Amid major global changes, the International Monetary Fund (IMF), in its latest reports, reduced growth expectations for the current year in a number of countries in the world, including China and the Eurozone. The new forecasts also extended to a number of countries in the Middle East, as a result of recent developments.
The IMF expected Saudi Arabia to achieve growth of 4 percent in 2024, compared to 2.8 percent in the previous estimate, adding that growth in the Middle East and Central Asia region would reach 3.4 percent next year, recovering from an expected growth of 2 percent this year.
In an interview with Asharq Al-Awsat, Dr. Jihad Azour, Director of the Middle East and Central Asia Department at the IMF, talk broadly about his vision of the situation in the region, and the reasons for lowering Saudi Arabia’s expectations for this year and raising them by a large percentage for 2024.
Azour noted that reducing growth expectations was based primarily on the decision taken in OPEC Plus to curb production, in addition to Saudi Arabia’s voluntary decision to commit to more reductions.
However, this decline was compensated for by the development of the non-oil sector, which is expected to grow by 5.8 percent, according to the IMF official.

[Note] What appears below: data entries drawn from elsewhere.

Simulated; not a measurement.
{"fragment": "C2H2", "formula": "C2H2", "covered_by": "CHC*, 3 in the cell, or 3.0 a nm²", "face": "Rh(111)", "about": "Part of a network of reactions for the thermal atomic layer deposition of Rh on itself. The slab was cut from the crystal at rev-vdW-DF2's lattice (a = 3.811 Å), and is 6.6 Å thick, with its lowest 50% of atoms held. In rev-vdW-DF2's tests of this slab with Cl, CO and an adatom, a finer k-mesh than the energies' moved an energy of adsorption by up to 0.01 eV (0.6%), a wider cell (where the site was the same) by 0.04 eV (2.1%), and more held layers by 0.06 eV (3.0%), where the percentages are of those energies' mean size. The clean slab has no moment in rev-vdW-DF2, but r²SCAN+rVV10 has a magnetic state that is 3 meV an atom lower, which isn't used.", "method": "Plane-wave PAW DFT in our DFT code. rev-vdW-DF2 made the structures and vibrations, from starts that learned potentials proposed, and r²SCAN+rVV10, optB88-vdW and RPBE are single points on those structures. optB88-vdW is close kin to rev-vdW-DF2, so their agreement shows little. RPBE has no dispersion, so it binds large fragments too weakly, to the slab and to each other. A star marks what is adsorbed. Energies are electronic, with no zero-point energy unless they say so. PET-MAD ran with D3 dispersion. The slab is Rh64, with its lowest 32 atoms held, in a cell of 1.01 nm² by 22.5 Å, with a dipole correction. Its k-mesh is 2×2 shifted for structures and 3×3 shifted for energies, which are extrapolated from a Gaussian smearing of 0.2 eV. Each energy had a search for lower electronic states. rev-vdW-DF2's also tested for a magnet, and the other methods have spin only where it found one. In a bond or a structure the slab's atoms are marked (s) and the layer's (l), and z is from the slab's highest atom under the layer alone. Atoms count as bonded within 1.22 times the sum of their covalent radii plus 0.1 Å, and hollows of different stacking aren't told apart. The layer's copies are spectators, and whatever the equation names is added to them. Every structure has that same count, which stay whole on the slab but are arranged anew, and its energy is taken against the layer alone, as its own search arranged it, which needn't be the lowest way. What is added can squeeze the spectators into the rest of a small cell, which can cost more than on a wide face at this coverage. Only a metal atom that is added, bare or in a complex, may bond to spectators, and not if one of its ligands is their like. Any other bond to one counts as another species, and so as another step. Whether such a layer would form, or last at a process's temperature, isn't tested here.", "the_layer_alone_in_rev-vdW-DF2": {"copies_by_their_bonds": {"C to 3 Rh (×2)": 3}}, "known_errors": ["Against 9 binding energies of H, O and small molecules on Ru, Rh and Ir, derived from measurements, the mean absolute error was 0.33 eV (29% of the mean size) in rev-vdW-DF2, 0.49 (43%) in r²SCAN+rVV10, 0.33 (29%) in optB88-vdW and 0.29 (25%) in RPBE. In rev-vdW-DF2, all of them were too strong. RPBE's error is mostly that of NH₃ and two alkanes, which it binds too weakly or not at all. In rev-vdW-DF2, 7 differences between them of over 0.2 eV (0.61 on average) were 25% off, and 100% had the right sign. So rev-vdW-DF2 missed our pass mark (0.2 eV and 25%, with differences under 50% off and 85% right in sign). Trends between faces are barely tested. No measured case had a halogen, a precursor or a large ligand, or was on Mo or a compound.", "That check is of clean faces. Among spectators only two values were checked, water's binding among O on Ru and CO's barrier to burning among O on Rh (with 0.44 of a layer, against the measured 0.5), and the mean absolute error was 0.18 eV (20% of the mean size) in rev-vdW-DF2, 0.33 (37%) in r²SCAN+rVV10, 0.18 (21%) in optB88-vdW and 0.27 (30%) in RPBE. These are too few for a pass.", "A lower arrangement may exist. For 28 of 280 early fragments on covered faces, a saddle's descent lay over 0.07 eV below the search's state: for two large precursors by about 1 eV, or a third of their binding, and otherwise by up to 0.4 eV.", "Of 161 random states and tops on covered faces, a search twice as long from another seed found one lower by over 0.1 eV for 29 (18%), by 1.12 eV at most, and only a higher one for 25. It found one for 1 of the 2 that had none.", "In 14 random cases with no spin in the narrower cells, VASP's r²SCAN+rVV10 gave the saddles' heights over their two ends within 0.008 eV of this program's on average (1.0% of their mean size), and 0.04 eV at worst."], "search": "The learned potential PET-MAD relaxed 56 starts, and then 32 changes to the lowest. Another learned potential relaxed the lowest again. DFT relaxed 4 of the proposed structures.", "reaction": "C2H2(g) → C2H2*", "its_energy_eV": {"covered": {"rev-vdW-DF2": -2.66, "r²SCAN+rVV10": -2.95, "optB88-vdW": -2.54, "RPBE": -1.88, "range": "1.07 eV, 43% of their mean size (0.41 eV without RPBE)", "signs": "agree"}, "clean": {"rev-vdW-DF2": -2.86, "r²SCAN+rVV10": -3.15, "optB88-vdW": -2.71, "RPBE": -2.1}}, "rise_from_the_clean_face_eV": {"rev-vdW-DF2": 0.2, "r²SCAN+rVV10": 0.2, "optB88-vdW": 0.18, "RPBE": 0.22, "range": "0.04 eV, 20% of their mean size (0.02 eV without RPBE)", "signs": "agree"}, "in_rev-vdW-DF2": {"bonded": "C to 2 Rh (×2)", "bonded_on_the_clean_face": "C to 2 Rh (×2)", "bonds_to_the_slab_Å": {"C1–Rh(s)": [2.0, 2.17], "C3–Rh(s)": [2.01, 2.13]}, "own_bonds_Å": {"C1–H2": 1.1, "C1–C3": 1.39, "C3–H4": 1.1}, "bader_charge_e": -0.3, "bader_charges_e": {"C1": -0.22, "H2": 0.07, "C3": -0.21, "H4": 0.06}, "work_function_eV": {"the_layer_alone": 4.79, "with_it": 4.5}, "wavenumbers_cm-1": "209 274 307 508 564 691 789 923 1083 1234 3000 3020", "to_the_nearest_spectators_Å": ["H4–H(l) 2.60", "C3–C(l) 4.27", "C3–C(l) 4.49"], "structure_Å": "C1 0.00 0.00 1.55; H2 -0.07 -0.71 2.38; C3 0.69 1.21 1.56; H4 1.23 1.63 2.42; Rh(s) -1.21 -0.04 -0.05; Rh(s) 1.50 0.04 -0.02; Rh(s) 0.18 2.33 -0.03; H(l) 2.89 3.63 2.44; C(l) -2.66 3.86 1.45; C(l) 4.22 -1.52 1.13"}, "run_times": ["a search for a fragment's layers with the learned potential PET-MAD (97 atoms): 1,938 s on 16 vCPUs (AMD EPYC).", "anneals by molecular dynamics, and relaxations with a learned potential, and not DFT (73 atoms): 109 s on one shared H100.", "relaxations with a learned potential, and not DFT, 2 runs (73 to 77 atoms): 1 to 2 s each on one shared H100.", "rev-vdW-DF2 relaxation of a slab in our DFT code, 8 runs (73 to 77 atoms): 52 to 232 s each on 16 vCPUs (AMD EPYC, Intel Xeon).", "rev-vdW-DF2 single point on a slab in our DFT code, with a search for lower electronic states, 4 runs (73 to 77 atoms): 65 to 355 s each on 16 vCPUs (AMD EPYC, Intel Xeon).", "a search for a fragment's poses with the learned potential PET-MAD (68 atoms): 91 s on 16 vCPUs (AMD EPYC).", "a search for a fragment's poses among spectators with the learned potential PET-MAD (77 atoms): 145 s on 16 vCPUs (AMD EPYC).", "r²SCAN+rVV10 single point on a slab in our DFT code, with a search for lower electronic states, 2 runs (73 to 77 atoms): 150 to 172 s each on 16 vCPUs (AMD EPYC).", "optB88-vdW single point on a slab in our DFT code, with a search for lower electronic states, 2 runs (73 to 77 atoms): 110 to 165 s each on 16 vCPUs (Intel Xeon).", "RPBE single point on a slab in our DFT code, with a search for lower electronic states, 2 runs (73 to 77 atoms): 64 to 113 s each on 16 vCPUs (AMD EPYC, Intel Xeon).", "rev-vdW-DF2 force constants of an adsorbate by finite differences in our DFT code (77 atoms): 259 s on 16 vCPUs (AMD EPYC)."]}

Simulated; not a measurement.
{"formula": "LaY3O6", "space_group": "C2", "property": "point defect", "of": {"defect": "interstitial La"}, "method": {"name": "HSE06 supercell at one k-point, with the atoms held where r²SCAN left them after a search in PBEsol, and corrected for its size", "program": "VASP 6.6.1, with our DFT code for the band gap and the permittivities, and pydefect 0.10.1 for the correction"}, "notes": ["Charges from +3 to −3 were calculated, in a supercell of 80 atoms whose images lie 10.8 Å apart. There, at one mean-value k-point, away from Γ, VASP relaxed 24 defect structures with PBEsol, and then, with r²SCAN, the best at each charge that the defect held. A relaxation stops, often at its first step in the second functional, once it is predicted to gain under 4 meV more in the first or 8 meV in the second, and that gain is counted. One that runs out of steps may have up to 50 meV left. The size correction (after Kumagai and Oba) uses a static permittivity of 14.0 to 14.2 by axis.", "Each charge's spin was chosen at a k-point that splits degenerate levels, and in PBEsol unless another came close there, so a higher one may be the true one. Only its likeliest places were calculated, so a lower one may have been missed. Only the nearest neighbours are listed, so longer bonds may be left out.", "The remaining notes are on the crystal's structure and ground state.", "The gap in r²SCAN is typically 20 to 30% too narrow, by our tests."], "caution": "Some of these results are doubtful; see the notes after them.", "values": {"host_band_gap_eV": 5.19, "stable_charges": [3, 2, 1, 0, -1, -2], "transition_levels": [{"charges": "+3/+2", "above_valence_band_eV": 3.78, "below_conduction_band_eV": 1.41}, {"charges": "+2/+1", "above_valence_band_eV": 4.32, "below_conduction_band_eV": 0.87}, {"charges": "+1/0", "above_valence_band_eV": 4.41, "below_conduction_band_eV": 0.78}, {"charges": "0/-1", "above_valence_band_eV": 4.92, "below_conduction_band_eV": 0.27}, {"charges": "-1/-2", "above_valence_band_eV": 4.97, "below_conduction_band_eV": 0.22}]}, "structure": {"cell": {"a": 15.293, "b": 10.789, "c": 10.785, "beta": 134.85}, "sites": [["La", "2a", 0, 0, 0], ["La", "2a", 0, 0.4939, 0], ["La", "4c", 0.03, 0.7764, 0.2831], ["Y", "2b", 0, 0.0609, 0.5], ["Y", "2b", 0, 0.5543, 0.5], ["Y", "4c", 0.0344, 0.2758, 0.7812], ["Y", "4c", 0.2415, 0.2789, 0.7386], ["Y", "4c", 0.2485, 0.5261, 0.9667], ["Y", "4c", 0.2487, 0.0262, 0.5339], ["Y", "4c", 0.2497, 0.2742, 0.249], ["O", "4c", 0.1056, 0.4049, 0.7045], ["O", "4c", 0.114, 0.1517, 0.0087], ["O", "4c", 0.1152, 0.1755, 0.4747], ["O", "4c", 0.1156, 0.9096, 0.5266], ["O", "4c", 0.1232, 0.3699, 0.2684], ["O", "4c", 0.1227, 0.6482, 0.2189], ["O", "4c", 0.123, 0.6698, 0.7568], ["O", "4c", 0.1317, 0.8761, 0.993], ["O", "4c", 0.1519, 0.1361, 0.7811], ["O", "4c", 0.1534, 0.6302, 0.5256], ["O", "4c", 0.1565, 0.4112, 0.0219], ["O", "4c", 0.1591, 0.9171, 0.2917]], "relaxed_in": "r²SCAN", "starting_structure": "a guess, made by putting other elements into another crystal's structure, and relaxing or resizing it with learned potentials"}, "ground_state": {"method": "r²SCAN", "program": "our DFT code", "energy_above_hull_meV_per_atom": 22, "magnetic_order": "none"}, "notes_on_the_results": {"notes": ["VASP then ran HSE06 on seven of the defect's structures and on the perfect cell, with the atoms held. Those are the states that were stable in r²SCAN or might become so, with any other spin that lay lowest in PBEsol but that neither of the two could hold, and the hybrid hasn't tested any other charge. The valence-band top is the perfect cell's highest level, moved by r²SCAN's step from its k-point to the true top, and the gap of 5.2 eV is HSE06's by our DFT code.", "As the Fermi level rises through the gap, the defect's charge goes from +3 to +2, then +1, then 0, then −1, then −2. (+3/+2) lies 3.78 eV above the valence-band top and 1.41 eV below the conduction-band bottom. (+2/+1) lies 4.32 eV above the valence-band top and 0.87 eV below the conduction-band bottom. (+1/0) lies 4.41 eV above the valence-band top and 0.78 eV below the conduction-band bottom. (0/−1) lies 4.92 eV above the valence-band top and 0.27 eV below the conduction-band bottom. (−1/−2) lies 4.97 eV above the valence-band top and 0.22 eV below the conduction-band bottom.", "Counting from the valence-band top, the study from r²SCAN's energies, in the same gap, has (+3/+2) at 3.72 eV; (+2/+1) at 4.27 eV; (+1/0) at 4.40 eV; (0/−1) at 4.87 eV; (−1/−2) at 4.91 eV.", "At a charge of +3, it has 6 O at 2.28 to 2.63 Å. At a charge of +2, with one unpaired electron and 54% of the atoms' spin on one Y, it has 6 O at 2.28 to 2.71 Å, and one Y atom has moved 0.8 Å away from it. At a charge of +1, with two unpaired electrons and 32% of the atoms' spin on one Y, it has 6 O at 2.26 to 2.66 Å, and one Y atom has moved 0.7 Å away from it. At a charge of 0, with one unpaired electron and 35% of the atoms' spin on two Y, it has 6 O at 2.26 to 2.59 Å, and one Y atom has moved 0.8 Å away from it. At a charge of −1, with four unpaired electrons, it has 6 O at 2.27 to 2.57 Å, and one Y atom has moved 0.7 Å away from it.", "Where La has a partly filled d or f shell, its levels are less sure, since its structures and spins come from semilocal functionals, and a hybrid too can misplace such a shell. Much of the conduction-band bottom lies on La, whose 4f levels r²SCAN misplaces, so the defect's levels are less sure than usual. That near the conduction-band bottom, and at so high a charge, (−1/−2) may not lie in the gap at all, given the error of the correction for the cell's size.", "In r²SCAN another spin lay about as low at a charge of 0 and −2. The hybrid may not have been run with that spin, so such a charge may be more stable than it seems here.", "The charges +1 and −1 are stable by 0.04 eV at most, which is within this method's error, so they may not all be stable. In the study in r²SCAN, the last electron at a charge of −1 and −2 is bound hardly more deeply, if at all, than one that traps itself in the perfect crystal, which gains 0.42 eV with its self-interaction avoided. So it may belong or pass to the host, and those charges may not be stable. HSE06 often makes so wide a gap too narrow, by a few tenths of an eV or, in the widest, by over 2 eV, so levels may lie further from one edge or both than is given, and one just inside the true gap may be missed."], "on_the_method": {"known_error": "This sort of defect wasn't checked systematically, but donors' levels deeper than 0.1 eV were 0.3 eV from measured ones on average, and anion vacancies' 0.5 eV."}}, "run_times": {"this_property": ["Our DFT code, r²SCAN single point (40 atoms, 24 k-points): 25 s on 16 vCPUs (Intel Xeon).", "Our DFT code, HSE06 single point with band energies (40 atoms, 2×2×2 k-mesh, bands at 1 k-point): 6.3 min on 16 vCPUs (Intel Xeon).", "Our DFT code, r²SCAN single point with band energies (40 atoms, 3×3×3 k-mesh, bands at 4 k-points): 33 s on 16 vCPUs (Intel Xeon).", "Our DFT code, r²SCAN DFPT Γ-point phonons, permittivity and Born charges with their ground state (40 atoms, 24 k-points, further k-points of its own for the field's response): 4.6 min on 16 vCPUs (AMD EPYC).", "pydefect, finite-size charge corrections, 35 runs: 2 to 4 s each on 4 vCPUs, summing to 81 s.", "Its runs, timed or not, include those on the perfect crystal, and the semilocal search for the defect's structures."]}}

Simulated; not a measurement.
{"formula": "Mg5PdZn4", "space_group": "P4/mmm", "property": "relaxed structure and formation energy", "method": {"name": "r²SCAN", "program": "dft", "known_error": "On alloys and other crystals with few anions or none in our tests, it missed measured formation enthalpies by 0.05 eV per atom and volumes by 1.5% on average. Its competing phases and elements may have used any of our builds. Put on one zero, their energies agreed within 0.13 meV per atom in nine of ten, but about one magnetic run in fifty ended in another state."}, "notes": ["A learned potential took the relaxation's first steps, and DFT finished it. No distortion of lower symmetry was looked for, except any that an order of spins or orbitals brings, so the crystal may be unstable against one.", "The hull is built from a list of measured and predicted phases of these elements, in the same method. Most of those were relaxed by a learned potential and then loosely by DFT, which in a few left the potential's cell as it was.", "In our tests the cohesive energies of 22 transition metals missed by 0.4 eV per atom on average, and a compound carries its elements' errors in proportion.", "The states at the Fermi level are averaged over about 0.1 eV.", "A label such as Mg1 counts that element's sites, in the structure's order.", "The formation energy is relative to hcp Mg, fcc Pd (ferromagnetic in r²SCAN, unlike the real metal; the moments lower that metal by about 10 meV per Pd atom) and hcp Zn.", "Our list of phases has no other structure of this formula, so none was compared."], "values": {"formation_energy_eV_per_atom": -0.216, "energy_above_hull_meV_per_atom": 56, "cohesive_energy_eV_per_atom": 2.07, "band_gap_eV": 0.0, "states_at_fermi_level_per_eV_per_atom": 0.28, "unenhanced_sommerfeld_coefficient_mJ_per_K2_per_mol_of_atoms": 0.66, "density_g_per_cm3": 4.78, "volume_Å3_per_atom": 17.01, "magnetic_order": "none", "dimensions_of_bonding": 3, "is_polar": false, "nearest_neighbours_Å": {"Mg–Pd": 2.73, "Mg–Zn": 2.81}, "neighbours": {"Mg1": "8 Zn at 2.82 Å and 6 Mg (4 at 3.24 and 2 at 3.31 Å)", "Mg2": "8 Zn (4 at 2.83 and 4 at 2.84 Å) and 6 Mg (4 at 3.24 and 2 at 3.31 Å)", "Mg3": "4 Pd at 2.73 Å, 4 Zn at 2.81 Å and 6 Mg (1 at 2.99, 4 at 3.24 and 1 at 3.31 Å)", "Pd": "8 Mg at 2.73 Å and 2 Zn at 3.12 Å", "Zn1": "8 Mg (4 at 2.82 and 4 at 2.83 Å) and 6 Zn (4 at 3.24, 1 at 3.28 and 1 at 3.36 Å)", "Zn2": "8 Mg (4 at 2.81 and 4 at 2.84 Å), 1 Pd at 3.12 Å and 4 Zn at 3.24 Å"}, "shortest_distances_of_other_pairs_Å": {"Pd–Pd": 3.24}, "lowest_mixture_of_other_formulas": [{"formula": "Mg4PdZn", "space_group": "I422", "share_of_atoms": 0.5, "formation_energy_eV_per_atom": -0.331, "structure_is_from": "Alexandria"}, {"formula": "MgZn2", "space_group": "P6_3/mmc", "share_of_atoms": 0.4, "formation_energy_eV_per_atom": -0.165, "structure_is_from": "the Materials Project"}, {"formula": "Mg2PdZn3", "space_group": "R-3m", "share_of_atoms": 0.1, "formation_energy_eV_per_atom": -0.409, "structure_is_from": "Alexandria"}], "energy_above_that_mixture_meV_per_atom": 56}, "structure": {"cell": {"a": 3.237, "c": 16.235}, "sites": [["Mg", "1a", 0, 0, 0], ["Mg", "2g", 0, 0, 0.2041], ["Mg", "2g", 0, 0, 0.408], ["Pd", "1d", 0.5, 0.5, 0.5], ["Zn", "2h", 0.5, 0.5, 0.1012], ["Zn", "2h", 0.5, 0.5, 0.3079]], "relaxed_in": "r²SCAN", "before_relaxation": {"source": "a calculated one from the Alexandria database", "space_group": "P4/mmm", "cell": {"a": 3.21, "c": 17.136}, "sites": [["Mg", "1a", 0, 0, 0], ["Mg", "2g", 0, 0, 0.207], ["Mg", "2g", 0, 0, 0.4106], ["Pd", "1d", 0.5, 0.5, 0.5], ["Zn", "2h", 0.5, 0.5, 0.1029], ["Zn", "2h", 0.5, 0.5, 0.3101]]}}, "notes_on_the_results": {"notes": ["No lower state came from starting with parallel spins."]}, "run_times": {"relaxation_and_ground_state": ["The learned potential PET-MAD, first guess at the structure, which DFT may not use (10 atoms): 11 s on 4 vCPUs (AMD EPYC).", "r²SCAN single point, 5 runs (10 atoms): from 9 s (50 k-points, spin-polarised) to 15 s (484 k-points) on 4 vCPUs (AMD EPYC), summing to 62 s.", "r²SCAN relaxation (10 atoms, 256 k-points, 6 steps): 8 s on 16 vCPUs (AMD EPYC).", "r²SCAN single point with band energies (10 atoms, 288 k-points, bands at 141 k-points): 8 s on 16 vCPUs (AMD EPYC).", "Together these used 9.1 vCPU-minutes."]}}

Compared with the G20 countries, the Kingdom’s non-oil sector growth is high and is likely to maintain this level next year.
Azour explained that while the oil sector contributed to the decline of growth levels, the dynamism of the non-oil sector still exists, in parallel with an improvement in the volume of job opportunities, an increase of public investment and a continued economic diversification.
Regarding the Middle East region in general, Azour said that the policy of global monetary tightening and interest rates remaining high for a longer period than expected, would lead to a slowdown in economic activity.
Hence, it is important for the region to undertake structural reforms, which would improve the economic prospects without the need to resort to financial adjustment, Azour emphasized.
The IMF calls on the countries of the Middle East and North Africa region to implement structural reforms that will be a building block for achieving growth and creating job opportunities for thousands of young people. Asharq Al-Awsat asked Azour whether these countries would be able to achieve this breakthrough in light of the continued monetary tightening and amid growing crises and rising debt levels.
In this regard, the IMF official pointed to the difference between structural reform and structural correction. He noted that structural reform helps improve the business environment and prepares the ground for the private sector to play a greater role in the economy. It also strengthens labor markets, which would contribute to creating job opportunities, promoting governance and reforming the state institutions.
Azour explained that the Arab region suffers from a chronic unemployment problem, especially among youth and women. This imposes the necessity of accelerating structural reforms that will ultimately grant a greater role to the private sector, create a healthy business environment, and enhance the ability of entrepreneurs to launch projects and new businesses, he underlined.
In this context, he highlighted Saudi Arabia’s efforts to empower women and increase their participation in the labor market, by enacting laws that strengthen their contribution to the economy.
Situation in Egypt
According to Azour, the Egyptian economy is exposed, like all other countries, to external shocks. Therefore, it is essential to protect the economy by adopting a flexible and mobile exchange rate system, which gives the central bank the ability to maintain economic stability.
“But this is not only what is required. The program that was developed with Egypt has several pillars, including a flexible exchange rate, and granting the private sector a greater role in the economy,” he told Asharq Al-Awsat.
Last December, the IMF approved a loan worth $3 billion within the framework of the Extended Fund Facility for Egypt. The provision of payments under the 46-month program is subject to eight reviews. The first review was scheduled for March.
Egypt pledged to adopt a flexible exchange rate when it reached the loan agreement with the IMF late last year, but the official rate has remained almost unchanged for about six months, at about 30.93 pounds to the dollar.